Speed-read

The Finance Bill 2019-20 proposes new powers that, if enacted, would enable HMRC to make directors and certain other individuals connected to companies which, for these purposes, includes limited liability partnerships, (“LLPs”) jointly and severally liable for the company’s tax liabilities if the company is subject to, or there is a risk that it may be subject to, insolvency proceedings (including liquidation and administration). The Government has said that the proposed rules will only apply to taxpayers who artificially and unfairly seek to reduce their tax bill through insolvency proceedings. However, the broad legislative drafting means it could potentially apply in a number of additional scenarios.

Main summary

If enacted, the proposed rules, published in summer 2019, would allow HMRC to issue joint liability notices (“JLNs”) to directors and shadow directors of, and certain other “participators” connected to, a company when an unpaid tax liability or penalty exists (or is expected to exist) in three scenarios.

1. Tax avoidance or evasion

  1. a company has entered into tax avoidance arrangements or engaged in tax-evasive conduct;
  2. that company is subject to, or there is a serious possibility of it being subject to, an insolvency procedure;
  3. directors and participators in that company were responsible for, assisted with, facilitated, or received a benefit (which, to the individual’s knowledge arose wholly or partly) from the company entering into such arrangements or engaging in such conduct;
  4. there is, or is likely to be, a tax liability referable to the tax avoidance arrangements or the tax evasive conduct; and
  5. there is a serious possibility that some or all of that tax liability will not be paid.

“Tax avoidance” is defined by reference to various established anti-avoidance rules (including, for instance, under DOTAS or the GAAR), whilst “tax evasive conduct” contemplates deliberately (i) misleading HMRC by providing them with false documents and information, (ii) withholding information for the same purpose, or (iii) failing to comply with certain obligations, including failing to notify HMRC of a tax liability. For the purpose of this definition, “false” includes any information that is misleading, inaccurate or incomplete to a significant extent.

“Serious possibility” is not defined in the draft legislation.

2. Repeated insolvency and non-payment (“Phoenixism”)
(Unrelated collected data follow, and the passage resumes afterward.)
Compound & Symmetry & Case & Theory & Remark & Result \\
\hline
CuC6H10O4N2·2H2O & P21 & - & ML-r2SCAN+rVV10 and HSE06 & - & static k value 4.0 \\
LaGaO$_{3}$(110) grown on orthorhombic BaTiO$_{3}$(100) & - & - & ML-r2SCAN+rVV10 & this method failed a lab check & interfacial work of separation 2.0 J m-2 \\
KZnCd4 & Cmcm & (001) surface & ML-r2SCAN meta-GGA & - & work function φ 3.0 eV \\
P-6m2 GaSe(0001) on Pnma YF3(101) & - & - & ML-r2SCAN+rVV10 & this method failed a lab check & interfacial work of separation 0.2 J m-2 \\
Al$_{4}$GaO$_{7}$ & No. 63 & - & ML-r2SCAN+U and HSE06 & - & static k value 7 \\
Ir$_{0.59}$Cr$_{0.05}$B$_{0.36}$ glass & - & - & ML-r2SCAN meta-GGA & a learned potential made the glass; the modulus is about 15% above a fully relaxed glass's & elastic modulus (E) 180 GPa \\
Mg$_{2}$GaSn & No. 11 & - & ML-r2SCAN+rVV10 & - & shear modulus 22 GPa \\
β-Al$_{1.25}$Ga$_{0.75}$O$_{3}$/β-Al$_{1.5}$Ga$_{0.5}$O$_{3}$ heterostructure on β-Al$_{0.75}$Ga$_{1.25}$O$_{3}$($\bar{2}$01) & - & - & an ML model of a dielectric-dependent hybrid + SOC & this method failed a lab check & band offset VBM(β-Al$_{1.25}$Ga$_{0.75}$O$_{3}$) − VBM(β-Al$_{1.5}$Ga$_{0.5}$O$_{3}$) 0.1 eV \\
Y$_{2}$ScSiC & No. 63 & (010)-oriented surface & an ML model of the study of adsorption in HSE06+D4 (starting from r2SCAN's structures) & - & CO adsorption energy (HSE06+D4) -2.4 eV \\
Ba$_{2}$BiSbO$_{6}$ & No. 225 & (111)-oriented surface & ML-r2SCAN meta-GGA & - & surface energy σ 0.8 J m-2 \\
Sc$_{3}$AlN$_{4}$ & No. 215 & - & ML-r2SCAN meta-GGA & - & effective mass of electrons 0.6 m0 \\
PdCu on Si(110), with segregated Al & - & - & ML-r2SCAN with HSE06 band edges & this method failed a lab check & φ$_{Bn}$ 0.6 eV \\
Cu$_{2}$HgSiTe$_{2}$Se$_{2}$ & No. 5 & $\mathrm{S_{i}}$ & an ML model of the study of a defect (r2SCAN+rVV10, against HSE06's band edges) & further charges may be stable & formation energy of the defect with the Fermi level at mid-gap, under growth conditions that favour it 2.2 eV \\
CsCaScBr$_{6}$ & No. 163 & - & ML-r2SCAN+rVV10 & - & enthalpy of formation -2.1 eV/atom \\
amorphous Si60Y20La20 oxide & - & - & ML-r2SCAN meta-GGA & a learned potential made the glass & estimated gap with tail states 4.6 eV \\
amorphous Hf$_{0.59}$Mg$_{0.16}$Si$_{0.15}$Sr$_{0.1}$O$_{1.74}$ & - & - & ML-r2SCAN meta-GGA & a learned potential made the glass & static k value 14 \\
NiPtCu & P4/nmm & (001) surface & ML-r2SCAN meta-GGA & - & surface energy σ 1.5 J m-2 \\
NaPaO$_{3}$ & No. 221 & - & ML-r2SCAN, without spin-orbit coupling, over all directions & - & effective mass of electrons 7 m0 \\
Zr7SiO16 & P1 & - & ML-r2SCAN meta-GGA & - & estimated electronic band gap 4.4 eV \\
amorphous SiSrScO$_{x}$N$_{y}$ (Si:Sr:Sc = 48:27:25, O:N = 78:22) & - & - & ML-r2SCAN meta-GGA & a learned potential made the glass & energy of formation -2.8 eV/atom \\
Mg2Pt8Sb & P4/mmm & - & ML-r2SCAN meta-GGA & - & electrical resistivity at 300 K 22 uOhm cm \\
AlMnSbO6 & P-31c & - & ML-r2SCAN+U & - & shear modulus 138 GPa \\
NiHfO$_{3}$ & No. 2 & (100)-oriented surface & an ML model of the study of adsorption in HSE06+D4 (starting from r2SCAN's structures) & - & energy change on fluorine adsorption using the HSE06 hybrid functional with Grimme's D4 dispersion 1.2 eV \\
CdCuSeS & No. 11 & (10$\bar{2}$)-oriented surface & ML-r2SCAN meta-GGA & - & work function φ 5.6 eV \\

  1. at least two companies (the “old companies”) have been subject to an insolvency procedure in the last five years (ending on the date the JLN is issued, the “five-year period”), during which period, the old companies had:
    1. (i) an unpaid tax liability, or (ii) failed to submit a relevant return or other document that it was required to submit, or (iii) an undetermined claim, declaration or application for approval relevant to a tax liability.
  2. the relevant individual had a relevant connection with the old companies at any time during the five-year period;
  3. another company (the “new company”) is or has been carrying on a trade or activity that is the same as, or is similar to, a trade or activity previously carried on by each of the old companies (if there are two) or any two of the old companies (if there are more than two);
  4. the relevant individual had a relevant connection with the new company at any time during the five-year period; and
  5. at least one of the old companies has an unpaid tax liability, which (i) is more than £10,000; and (ii) is more than 50% of the total amount of its creditor liabilities.

In this scenario, a JLN can cover (i) any unpaid tax liabilities of the new company on the date of issue, (ii) any future tax liabilities of the new company for the period of five years from the date of issue, and (iii) any unpaid tax liabilities of the old companies.

An individual is defined as having a “relevant connection” with one of the old companies if they were a director, shadow director or participator in the company. In regards to the new company, the “relevant connection” definition also includes being “concerned, whether directly or indirectly, or takes part, in the management of the company”. 

3. Where a penalty for facilitating avoidance or evasion has been imposed

  1. penalties have been issued, or applied for, against a company under the DOTAS, POTAS or enablers regimes, or proceedings have been commenced before the First-tier Tribunal for a penalty under those regimes;
  2. the company is subject to, or there is a serious possibility of the company being subject to, an insolvency procedure;
  3. the relevant individual was a director, shadow director or participator at the time of the act or omission giving rise to that penalty; and
  4. there is a serious possibility that some or all of the penalty/penalties will not be paid.

The draft legislation provides an appeal mechanism against a JLN, whereby HMRC can be required to undertake a review of its decision to issue a JLN.

Next Steps

HMRC’s intention seems to be to enact the draft legislation in its current form and narrow its application through guidance. Whilst this may provide some clarity to taxpayers, it does not provide certainty and will likely result in a disproportionate amount of discretion afforded to HMRC in circumstances that the legislation was not intended to cover. For example, under scenario 2, HMRC have said in the explanatory note accompanying the draft legislation that they will not target “turnaround specialists” and will not issue a JLN where they are satisfied that participators “acted in good faith, having no influence over the company’s affairs”. However, the absence of such carve-outs or a “good faith” test in the legislation, together with its broad scope, will surely result in the application of the legislation being determined on a case-by-case basis.

As noted above, the term “serious possibility” in relation to whether a company will become subject to an insolvency procedure under scenarios 1 and 3 is not currently defined. The subjectivity of this test may prove difficult to apply in practice, given the various different methods of measuring whether a company has become insolvent. For example, a company’s assets may be less than the amount of its liabilities (i.e. it may be “balance-sheet insolvent”) but may still have enough liquidity to pay its debts as they fall due (i.e. it is not “cash-flow insolvent”). There are also practical questions, such as whether the relevant HMRC officer will have the appropriate knowledge so that they can make a determination as to the solvency of the company concerned.

Amended draft legislation, which provides certainty and better translates policy intentions, without unintended consequences would be preferable ahead of the Finance Bill receiving royal assent, which is expected in early 2020.